## THE PROBLEM
Gather each line of the entries below that includes "mean".
#####
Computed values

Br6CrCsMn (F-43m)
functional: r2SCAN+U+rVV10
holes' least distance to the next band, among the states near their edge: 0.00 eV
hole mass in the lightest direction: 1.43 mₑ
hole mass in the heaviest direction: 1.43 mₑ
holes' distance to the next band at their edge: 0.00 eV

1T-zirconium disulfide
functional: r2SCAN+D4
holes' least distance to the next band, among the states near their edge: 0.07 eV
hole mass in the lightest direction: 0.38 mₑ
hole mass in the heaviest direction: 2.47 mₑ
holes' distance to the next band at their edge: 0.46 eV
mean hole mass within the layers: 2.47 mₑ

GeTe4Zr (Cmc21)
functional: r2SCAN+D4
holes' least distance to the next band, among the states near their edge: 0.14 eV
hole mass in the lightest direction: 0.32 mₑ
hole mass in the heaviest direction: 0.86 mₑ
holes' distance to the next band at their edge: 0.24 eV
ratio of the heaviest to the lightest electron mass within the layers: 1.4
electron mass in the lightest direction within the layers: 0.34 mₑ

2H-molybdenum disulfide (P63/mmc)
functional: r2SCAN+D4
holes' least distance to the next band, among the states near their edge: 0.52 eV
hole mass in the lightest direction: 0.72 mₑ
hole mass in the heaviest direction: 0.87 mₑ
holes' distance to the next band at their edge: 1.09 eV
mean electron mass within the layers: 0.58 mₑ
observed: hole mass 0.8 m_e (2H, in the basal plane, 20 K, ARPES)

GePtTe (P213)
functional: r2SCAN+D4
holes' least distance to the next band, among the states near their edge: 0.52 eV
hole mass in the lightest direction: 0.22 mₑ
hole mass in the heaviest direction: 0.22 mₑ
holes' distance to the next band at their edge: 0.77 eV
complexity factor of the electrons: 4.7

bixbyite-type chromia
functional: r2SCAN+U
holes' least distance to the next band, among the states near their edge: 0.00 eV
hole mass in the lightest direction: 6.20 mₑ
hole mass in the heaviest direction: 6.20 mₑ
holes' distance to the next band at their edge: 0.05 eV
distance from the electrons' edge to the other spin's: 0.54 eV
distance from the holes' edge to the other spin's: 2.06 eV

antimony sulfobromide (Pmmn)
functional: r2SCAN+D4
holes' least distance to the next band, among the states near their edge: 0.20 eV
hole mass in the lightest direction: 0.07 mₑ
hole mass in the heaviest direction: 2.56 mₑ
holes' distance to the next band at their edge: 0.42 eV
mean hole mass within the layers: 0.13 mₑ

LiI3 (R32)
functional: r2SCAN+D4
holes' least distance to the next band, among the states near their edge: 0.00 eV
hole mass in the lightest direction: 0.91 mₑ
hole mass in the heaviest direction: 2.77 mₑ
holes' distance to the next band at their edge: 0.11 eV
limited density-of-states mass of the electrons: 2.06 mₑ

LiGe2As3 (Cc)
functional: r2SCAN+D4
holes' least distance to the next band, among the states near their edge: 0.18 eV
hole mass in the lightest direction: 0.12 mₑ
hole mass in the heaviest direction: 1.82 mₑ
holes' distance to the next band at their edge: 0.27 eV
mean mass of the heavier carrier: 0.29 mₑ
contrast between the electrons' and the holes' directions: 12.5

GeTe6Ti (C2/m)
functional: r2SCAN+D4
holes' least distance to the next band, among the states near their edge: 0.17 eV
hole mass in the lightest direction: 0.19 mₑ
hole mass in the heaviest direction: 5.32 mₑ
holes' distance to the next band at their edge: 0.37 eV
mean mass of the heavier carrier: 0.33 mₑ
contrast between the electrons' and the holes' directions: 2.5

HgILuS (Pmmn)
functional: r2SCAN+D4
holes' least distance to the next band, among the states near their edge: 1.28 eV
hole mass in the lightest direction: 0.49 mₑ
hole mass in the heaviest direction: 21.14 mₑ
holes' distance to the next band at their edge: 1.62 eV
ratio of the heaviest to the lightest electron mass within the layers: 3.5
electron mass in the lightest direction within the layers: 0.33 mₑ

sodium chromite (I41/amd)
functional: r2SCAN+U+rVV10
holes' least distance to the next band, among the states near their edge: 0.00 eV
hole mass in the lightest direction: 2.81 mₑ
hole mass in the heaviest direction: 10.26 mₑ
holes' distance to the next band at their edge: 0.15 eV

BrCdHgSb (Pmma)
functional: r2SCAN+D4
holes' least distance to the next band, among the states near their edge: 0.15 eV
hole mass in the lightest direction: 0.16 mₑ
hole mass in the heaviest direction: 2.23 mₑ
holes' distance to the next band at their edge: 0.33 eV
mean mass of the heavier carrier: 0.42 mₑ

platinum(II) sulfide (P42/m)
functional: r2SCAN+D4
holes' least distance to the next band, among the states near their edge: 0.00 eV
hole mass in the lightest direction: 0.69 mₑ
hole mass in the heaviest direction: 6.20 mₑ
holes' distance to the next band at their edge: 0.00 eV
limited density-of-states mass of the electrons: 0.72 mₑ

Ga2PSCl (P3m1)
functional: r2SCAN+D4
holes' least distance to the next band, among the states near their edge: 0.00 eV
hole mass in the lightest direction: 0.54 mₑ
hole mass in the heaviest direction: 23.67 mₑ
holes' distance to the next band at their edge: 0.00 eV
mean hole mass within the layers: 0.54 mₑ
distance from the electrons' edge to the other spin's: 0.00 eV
#####
## ANSWER FOR THE TASK
mean hole mass within the layers: 2.47 mₑ
mean electron mass within the layers: 0.58 mₑ
mean hole mass within the layers: 0.13 mₑ
mean mass of the heavier carrier: 0.29 mₑ
mean mass of the heavier carrier: 0.33 mₑ
mean mass of the heavier carrier: 0.42 mₑ
mean hole mass within the layers: 0.54 mₑ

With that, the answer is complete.